I use a folder for each book and short story I write. Pocket folders for the full-lengths and regular file folders for the shorts. I keep all pertinent info on a story, both while I'm writing the outline and first draft, through revisions and edits, in their separate folders and, once the story's sold, I include the contract and any other important info I may need. Keeps me sane and organzied.

Cate Masters said...

Thanks, Susan! I need to start keeping hard copies, too. I rely too much on electronic versions, though I do back up to both floppy and zip disks just in case. It'd kill me to lose all that work!

Mary Ricksen said...

I have to get more organized. Your suggestions will be a big help for me.
Really good advise.

Emma Lai said...

I keep a diary of story ideas and story information. I also write the query and blurb as soon as I've finished it. The two things that I never gave any thought to was cover art or an excerpt. Those requests threw me for a while and I had to go back and do a reread. Thanks for the suggestions, Cate!

Rebecca J. Clark said...

Will you guys come over and organize my office for me? Pretty please? I am SO unorganized. I have notes here, there and everywhere about each project, even though I have a binder for each.
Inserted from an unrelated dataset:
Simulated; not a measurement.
{"formula": "CuGaSeS", "space_group": "I2_12_12_1", "property": "point defect", "of": {"defect": "F on S's site"}, "method": {"name": "HSE06 supercell at one k-point, with the atoms held where r²SCAN left them after a search in PBEsol, and corrected for its size", "program": "VASP 6.6.1, with our DFT code for the band gap and the permittivities, and pydefect 0.10.1 for the correction", "known_error": "Twenty donors' levels were 0.13 eV from measured ones on average, but the eight deeper than 0.1 eV were 0.3 off and the worst 1.2."}, "notes": ["Charges from +1 to −1 were calculated, in a supercell of 48 atoms whose images lie 10.2 Å apart. There, at one mean-value k-point, away from Γ, VASP relaxed eleven defect structures with PBEsol, and then, with r²SCAN, the best at each charge that the defect held. A relaxation stops, often at its first step in the second functional, once it is predicted to gain under 4 meV more in the first or 8 meV in the second, and that gain is counted. One that runs out of steps may have up to 50 meV left. The size correction (after Kumagai and Oba) uses a static permittivity of 10.4 to 11.2 by axis.", "Only the nearest neighbours are listed, so longer bonds may be left out.", "The remaining notes are on the crystal's structure and ground state.", "r²SCAN puts Cu's and Ag's filled d levels too high, so such a compound's gap is typically 0.6 to 1.1 eV too narrow, and can close."], "structure": {"cell": {"a": 5.437, "b": 5.477, "c": 10.821}, "sites": [["Cu", "4c", 0, 0.25, 0.1101], ["Ga", "4c", 0, 0.25, 0.6216], ["Se", "4a", 0.7593, 0, 0.25], ["S", "4b", 0.25, 0.9949, 0]], "relaxed_in": "r²SCAN", "starting_structure": "a calculated one from the Materials Project"}, "values": {"host_band_gap_eV": 1.74, "stable_charges": [1, -1], "transition_levels": [{"charges": "+1/-1", "above_valence_band_eV": 1.25, "below_conduction_band_eV": 0.49}]}, "ground_state": {"method": "r²SCAN", "program": "our DFT code", "energy_above_hull_meV_per_atom": 8, "magnetic_order": "none"}, "notes_on_the_results": {"notes": ["VASP then ran HSE06 on three of the defect's structures and on the perfect cell, with the atoms held. Those are the states that were stable in r²SCAN or might become so, and the hybrid hasn't tested any other charge. The valence-band top is the perfect cell's highest level, moved by r²SCAN's step from its k-point to the true top, and the gap of 1.7 eV is HSE06's by our DFT code.", "As the Fermi level rises through the gap, the defect's charge goes from +1 to −1. (+1/−1) lies 1.25 eV above the valence-band top and 0.49 eV below the conduction-band bottom. It takes more than one electron at once (negative U), and there the charge 0 lies 0.36 eV higher.", "Counting from the valence-band top, the study from r²SCAN's energies, in the same gap, has (+1/−1) at 1.21 eV.", "At a charge of +1, it has 2 Ga at 1.99 Å, where S had 2 Cu at 2.28 Å and 2 Ga at 2.32 Å (of which 2 Cu are now 3.42 to 3.55 Å away), and lies 0.8 Å off the site. At a charge of −1, it has 1 Ga at 1.85 Å and 1 Cu at 2.35 Å, where S had 2 Cu at 2.28 Å and 2 Ga at 2.32 Å (of which 1 Cu is now 3.12 Å away and 1 Ga is now 2.59 Å away), and lies 1.1 Å off the site, and one Ga atom has moved 0.9 Å towards the defect's site."]}, "run_times": {"this_property": ["Our DFT code, r²SCAN single point (8 atoms, 72 k-points): 7 s on 4 vCPUs (Intel Xeon 6975P-C).", "Our DFT code, HSE06 single point with band energies (8 atoms, 5×5×5 k-mesh, bands at 1 k-point): 80 s on 16 vCPUs (AMD EPYC).", "Our DFT code, r²SCAN single point with band energies (8 atoms, 128 k-points, bands at 4 k-points): 19 s on 4 vCPUs (AMD EPYC).", "Our DFT code, r²SCAN DFPT Γ-point phonons, permittivity and Born charges with their ground state (8 atoms, 128 k-points, 10×10×10 k-mesh for the density and further k-points of its own for the field's response): 81 s on 16 vCPUs (AMD EPYC).", "pydefect, finite-size charge corrections, 13 runs: 2 to 4 s each on 4 vCPUs, summing to 35 s.", "Its runs, timed or not, include those on the perfect crystal, and the semilocal search for the defect's structures."]}}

Cate--how long is your average spec sheet? I really like this idea.

thanks for the great post!


Cate Masters said...

My longest spec sheet is three pages - for the historical novel I'm writing. The others are each about one page. I use the spec sheet as a quick reference, and the Background document to keep longer descriptions, etc. Those usually run past 25 pages, even for shorter stories sometimes.

Helen Hardt said...

This is great advice, Cate. I was working on a story yesterday that I hadn't touched in a while, and I couldn't remember the color of the heroine's hair! I'm not kidding. Sometimes there are so many characters floating around in my head I can't keep them all straight.

Thank you for visiting the Vixens' blog this week. I agree with you -- why should we choose between Highlanders and Cowboys? ;)


Debra St. John said...

This is a great idea. I try to be organized like that, but I never seem to get there. But I did the same thing (needed to reread part of my story to get vital info!) for my last contract info sheet. This is a great time saver. Information at my fingertips.